**WORK TO BE COMPLETED**
When a line of the records below contains the string "VASP", copy that whole line.

**GIVEN ENTRIES**
Relaxed crystal structures

Sc5PTe4 (R-3m), relaxed in r2SCAN+rVV10:
{"group": "R-3m", "cell": {"a": 4.02, "c": 50.989}, "sites": [["Sc", "3a", 0, 0, 0], ["Sc", "6c", 0, 0, 0.1918], ["Sc", "6c", 0, 0, 0.4018], ["P", "3b", 0, 0, 0.5], ["Te", "6c", 0, 0, 0.1032], ["Te", "6c", 0, 0, 0.299]]}

BiSc4Te3 (I4/mmm), relaxed in PBEsol:
{"group": "I4/mmm", "cell": {"a": 5.838, "c": 11.673}, "sites": [["Bi", "2a", 0, 0, 0], ["Sc", "4c", 0, 0.5, 0], ["Sc", "4e", 0, 0, 0.2519], ["Te", "2b", 0, 0, 0.5], ["Te", "4d", 0, 0.5, 0.25]]}

BiSc4Te3 (P63/mmc), relaxed in r2SCAN+rVV10:
{"group": "P6_3/mmc", "cell": {"a": 4.169, "c": 27.366}, "sites": [["Bi", "2a", 0, 0, 0], ["Sc", "4f", "1/3", "2/3", 0.0613], ["Sc", "4f", "1/3", "2/3", 0.1881], ["Te", "4f", "1/3", "2/3", 0.6256], ["Te", "2b", 0, 0, 0.25]]}
Relaxed structures: SiC

One point defect at a time was put into SiC: C vacancy (site 2 of 3); Cu interstitial. The perfect cell has 30 atoms. Its lattice was held, and the atoms relaxed.

SiC (Imm2), relaxed in PBE (VASP):
{"group": "Imm2", "cell": {"a": 3.11, "b": 15.341, "c": 4.618}, "sites": [["C", "2a", 0, 0, 0.2244], ["C", "4d", 0, 0.0924, 0.0458], ["C", "4d", 0, 0.1861, 0.2165], ["Si", "2b", 0, 0.5, 0.9582], ["Si", "4d", 0, 0.2883, 0.9633], ["Si", "4d", 0, 0.3965, 0.3083]]}

A neutral C vacancy (site 2 of 3) in SiC (Imm2), 30-atom cell, relaxed in PBE (VASP) (doubtful: the result may have an error that comes from the set-up or the analysis):
29
Lattice="-3.11 0 -4.6178 -6.2199 0 4.6178 1.555 7.6706 2.3089" pbc="T T T"
C -1.556 6.224 -2.081
C -1.534 4.809 -1.323
C -1.557 7.636 -1.261
Si -4.662 1.553 -0.907
Si -1.56 1.558 -0.875
Si -3.114 7.583 -0.169
Si -3.104 4.42 -0.14
Si -6.215 4.466 -0.086
C -3.114 1.372 0.212
C -0.009 1.384 0.223
C -6.237 1.543 0.184
C -6.231 0.18 0.98
C -3.109 2.794 0.977
C 0.013 2.814 1.008
C -6.233 2.865 0.989
Si 0.03 6.052 1.391
Si -3.185 6.008 1.539
Si -6.175 6.088 1.521
Si -7.766 3.228 2.147
Si -1.557 3.23 2.119
Si -4.69 3.274 2.058
C -1.554 6.215 2.52
C -4.681 6.582 2.47
C -1.559 4.809 3.299
C -1.556 7.624 3.354
Si -4.691 1.595 3.705
Si -6.123 4.353 4.427
Si -6.204 7.669 4.409
Si -3.142 7.653 4.408

A neutral Cu interstitial in SiC (Imm2), 30-atom cell, relaxed in PBE (VASP):
31
Lattice="-3.11 0 -4.6178 -6.2199 0 4.6178 1.555 7.6706 2.3089" pbc="T T T"
C -1.545 6.261 -2.039
C -1.543 4.822 -1.297
C -1.549 7.654 -1.217
Si -4.678 1.58 -0.886
Si -1.523 1.583 -0.833
Si -3.097 4.474 -0.177
Si -3.12 7.628 -0.174
Si -0.087 4.194 -0.109
Si -6.146 4.351 -0.123
C -3.1 1.42 0.197
C -6.216 1.628 0.225
C 0.001 1.402 0.301
C -3.065 2.844 0.936
C -6.218 0.306 0.975
C -3.117 0.012 1.051
C -6.185 2.903 1.075
C -0.025 2.773 1.152
Si 0.03 6.067 1.434
Si -3.191 6.077 1.507
Si -6.222 6.201 1.453
Si -4.603 3.574 1.769
Si -7.744 0.074 2.121
Si -4.689 0.219 2.128
Si -1.583 3.238 2.163
Si -7.745 3.255 2.189
C -4.686 6.692 2.413
C -1.584 6.271 2.518
C -1.555 4.83 3.295
C -4.676 3.684 3.573
Si -4.678 1.797 3.814
Cu -4.71 5.803 4.185

Relaxed crystal structures

Na2MnRhP2 (P4/nmm), relaxed in r2SCAN:
{"group": "P4/nmm", "origin": 2, "cell": {"a": 4.042, "c": 13.309}, "sites": [["Na", "2c", 0.25, 0.25, 0.3271], ["Na", "2c", 0.25, 0.25, 0.8163], ["Mn", "2a", 0.75, 0.25, 0], ["Rh", "2b", 0.75, 0.25, 0.5], ["P", "2c", 0.25, 0.25, 0.105], ["P", "2c", 0.25, 0.25, 0.5918]]}

Na2MnCoP2 (P4/nmm), relaxed in r2SCAN:
{"group": "P4/nmm", "origin": 2, "cell": {"a": 3.931, "c": 13.244}, "sites": [["Na", "2c", 0.25, 0.25, 0.3343], ["Na", "2c", 0.25, 0.25, 0.8105], ["Mn", "2a", 0.75, 0.25, 0], ["Co", "2b", 0.75, 0.25, 0.5], ["P", "2c", 0.25, 0.25, 0.1084], ["P", "2c", 0.25, 0.25, 0.5808]]}

SrMnN (P4/nmm), relaxed in r2SCAN:
{"group": "P4/nmm", "origin": 2, "cell": {"a": 3.542, "c": 8.873}, "sites": [["Sr", "2c", 0.25, 0.25, 0.6974], ["Mn", "2a", 0.75, 0.25, 0], ["N", "2c", 0.25, 0.25, 0.1268]]}

Li2MnRhP2 (P4/nmm), relaxed in r2SCAN:
{"group": "P4/nmm", "origin": 2, "cell": {"a": 3.911, "c": 12.071}, "sites": [["Li", "2c", 0.25, 0.25, 0.3293], ["Li", "2c", 0.25, 0.25, 0.8192], ["Mn", "2a", 0.75, 0.25, 0], ["Rh", "2b", 0.75, 0.25, 0.5], ["P", "2c", 0.25, 0.25, 0.1186], ["P", "2c", 0.25, 0.25, 0.608]]}

Na3Mn2NiP3 (P4/nmm), relaxed in r2SCAN:
{"group": "P4/nmm", "origin": 2, "cell": {"a": 4.014, "c": 19.918}, "sites": [["Na", "2c", 0.25, 0.25, 0.2032], ["Na", "2c", 0.25, 0.25, 0.5485], ["Na", "2c", 0.25, 0.25, 0.8923], ["Mn", "4f", 0.75, 0.25, 0.3276], ["Ni", "2a", 0.75, 0.25, 0], ["P", "2c", 0.25, 0.25, 0.0527], ["P", "2c", 0.25, 0.25, 0.3982], ["P", "2c", 0.25, 0.25, 0.743]]}

K3Mn2NiP3 (P4/nmm), relaxed in r2SCAN:
{"group": "P4/nmm", "origin": 2, "cell": {"a": 4.142, "c": 22.826}, "sites": [["K", "2c", 0.25, 0.25, 0.2076], ["K", "2c", 0.25, 0.25, 0.5505], ["K", "2c", 0.25, 0.25, 0.8917], ["Mn", "4f", 0.75, 0.25, 0.3287], ["Ni", "2a", 0.75, 0.25, 0], ["P", "2c", 0.25, 0.25, 0.0432], ["P", "2c", 0.25, 0.25, 0.3885], ["P", "2c", 0.25, 0.25, 0.731]]}

Na3Mn2NiP3 (Pmmn), relaxed in r2SCAN:
{"group": "Pmmn", "origin": 2, "cell": {"a": 11.683, "b": 3.933, "c": 6.788}, "sites": [["Na", "2a", 0.25, 0.25, 0.6436], ["Na", "4f", 0.5858, 0.25, 0.6434], ["Mn", "4f", 0.4142, 0.25, 0.9953], ["Ni", "2b", 0.25, 0.75, 0.0068], ["P", "2a", 0.25, 0.25, 0.1925], ["P", "4f", 0.5872, 0.25, 0.1992]]}

Na3Mn2NiP3 (Cmme), relaxed in r2SCAN:
{"group": "Cmme", "cell": {"a": 16.563, "b": 5.558, "c": 6.84}, "sites": [["Na", "4g", 0, 0.25, 0.6404], ["Na", "8n", 0.3311, 0.25, 0.6441], ["Mn", "8h", 0.0859, 0, 0], ["Ni", "4a", 0.25, 0, 0], ["P", "4g", 0, 0.25, 0.2073], ["P", "8n", 0.3286, 0.25, 0.1928]]}

Relaxed structures: MoGeSi

Films of MoGeSi with (100) faces were cut to different thicknesses. Each has the bulk's composition, and bare surfaces. The in-plane lattice was held at the bulk's, and all atoms relaxed.

The (100) surface of MoGeSi (I4mm), 4.9 Å film, relaxed in PBEsol (GPAW):
9
Lattice="8.0126 0 0 0 3.2458 0 0 0 16.2456" pbc="T T F"
Ge 6.624 1.623 6.469
Si 1.364 1.623 6.583
Mo 4.02 1.623 6.681
Mo 0.008 0 8.123
Ge 2.652 0 8.123
Si 5.375 0 8.123
Mo 4.02 1.623 9.565
Si 1.364 1.623 9.662
Ge 6.624 1.623 9.777

The (100) surface of MoGeSi (I4mm), 6.5 Å film, relaxed in PBEsol (GPAW):
12
Lattice="8.0126 0 0 0 3.2458 0 0 0 17.8683" pbc="T T F"
Ge 6.566 1.623 6.43
Si 1.443 1.623 6.599
Mo 4.007 1.623 6.693
Mo 0.014 0 8.089
Si 5.329 0 8.089
Ge 2.672 0 8.174
Ge 6.678 1.623 9.694
Si 1.323 1.623 9.779
Mo 4.02 1.623 9.779
Mo 0.001 0 11.176
Si 5.45 0 11.269
Ge 2.559 0 11.439

The (100) surface of MoGeSi (I4mm), 8.1 Å film, relaxed in PBEsol (GPAW):
15
Lattice="8.0126 0 0 0 3.2458 0 0 0 19.4911" pbc="T T F"
Ge 6.611 1.623 6.446
Si 1.394 1.623 6.584
Mo 4.016 1.623 6.676
Mo 0.015 0 8.141
Ge 2.675 0 8.131
Si 5.339 0 8.08
Si 1.293 1.623 9.746
Mo 4.025 1.623 9.746
Ge 6.664 1.623 9.746
Mo 0.015 0 11.35
Ge 2.675 0 11.36
Si 5.339 0 11.412
Mo 4.016 1.623 12.815
Si 1.394 1.623 12.907
Ge 6.611 1.623 13.045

**EXERCISE ANSWER**
SiC (Imm2), relaxed in PBE (VASP):
A neutral C vacancy (site 2 of 3) in SiC (Imm2), 30-atom cell, relaxed in PBE (VASP) (doubtful: the result may have an error that comes from the set-up or the analysis):
A neutral Cu interstitial in SiC (Imm2), 30-atom cell, relaxed in PBE (VASP):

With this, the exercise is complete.